Raw data is the basic building block of ML algorithms. But on its own it can’t be used to accurately train these models. Instead, it must be refined to “features” – variables or attributes that can be used for analysis, such as name, age, sex, address etc. Feature engineering is the process of extracting features from raw data, and creating new relevant features from existing ones, in order to improve the predictive power of an ML algorithm.
Feature engineering is usually done by aggregating or combining attributes to create new features. Experts use this technique to generate high quality new features which may not be directly derived from the original raw data, and in so doing uncover hidden patterns in that data. But this isn’t the end of the story. The next step in the process is to eliminate any irrelevant, redundant or correlated features. This is known as feature selection.
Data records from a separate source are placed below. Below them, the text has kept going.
| formula | space group | theory | result |
|---|---|---|---|
| Ni$_2$Al$_5$ | No. 166 | PBEsol | density of states within about 0.2 eV of the Fermi energy 0.393 states/eV per atom |
| HgS | Cmcm | rev-vdW-DF2 | density of states within about 0.2 eV of the Fermi energy 0.353 states/eV per atom; average band velocity magnitude at E$_F$ 6.667 10⁵ m/s |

DFT results

MnRu<sub>3</sub> (P4/mmm) by rSCAN (remark: doubtful) -> average DOS within approximately ±0.2 eV of the Fermi level 1.228 states/eV per atom, Fermi-surface average of v<sub>F</sub> 4.528 10⁵ m/s
KLiTaNbO6 (R3) by DFT (PBEsol) -> mean atomic volume 13.1 Å^3/atom
hexagonal Mg2Ni (P6222), -1% uniaxial strain along [0001] by PW91 -> calculated energy band gap 0.00 eV
ordered BaZr<sub>0.5</sub>Ti<sub>0.5</sub>O<sub>3</sub> (Fm-3m), at 2.5 GPa by DFT (PBE) -> lowest optical-branch frequency at the BZ center (negative for an imaginary mode) 114.2 1/cm, ε<sub>∞</sub> (isotropic average) 5.623, long-wavelength index of refraction (isotropic average) 2.371, linear birefringence (e-ray index minus o-ray index) 0.000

HOW CAN FEATURE SELECTION HELP?
The features we use to train a ML model are crucial to its performance. This means selecting the most relevant ones possible is absolutely vital. A particular challenge for data scientists is known as the curse of dimensionality, where a dataset has a large number of attributes or features. Feature selection can help to address this in an effective way by removing any irrelevant, noisy features.
When done well, feature selection will:
- Enhance generalization: That is, improve the ML model’s ability to predict outcomes for previously unseen data. It does this by reducing the number of variables or “noisy” features
- Reduce training times: Reducing the number of variables reduces the computational cost and speeds up model building
- Increase model interpretability: By reducing the number of features the model becomes simpler and easier to interpret
- Improve accuracy: Features within the data are often highly correlated, which makes them redundant. Removing highly correlated features means the model will be less prone to make noise-based predictions
- Reduce prediction time: Reducing the number of variables will simplify the resulting model, which may speed up prediction times
Of course, not all feature selection approaches are created equal. They can be split into three main types: filter methods, wrapper methods and embedded methods. Filter methods eschew the ML algorithm entirely, and instead rely on characteristics of the data to filter features based on a given metric. In wrapper methods, a model is trained on a subset of features, and based on the inferences drawn from the previous model, a decision is made to add or remove features. Embedded methods combine elements of filter and wrapper methodologies, with feature selection embedded within the ML algorithm.
Simility, a PayPal service, is constantly evaluating new approaches to feature selection, and feature engineering in general, to improve the performance of our products. Global fraudsters are constantly innovating to circumvent existing detection tools and techniques. So we must also be at the cutting edge of data science to help minimize fraud costs and customer friction for our customers.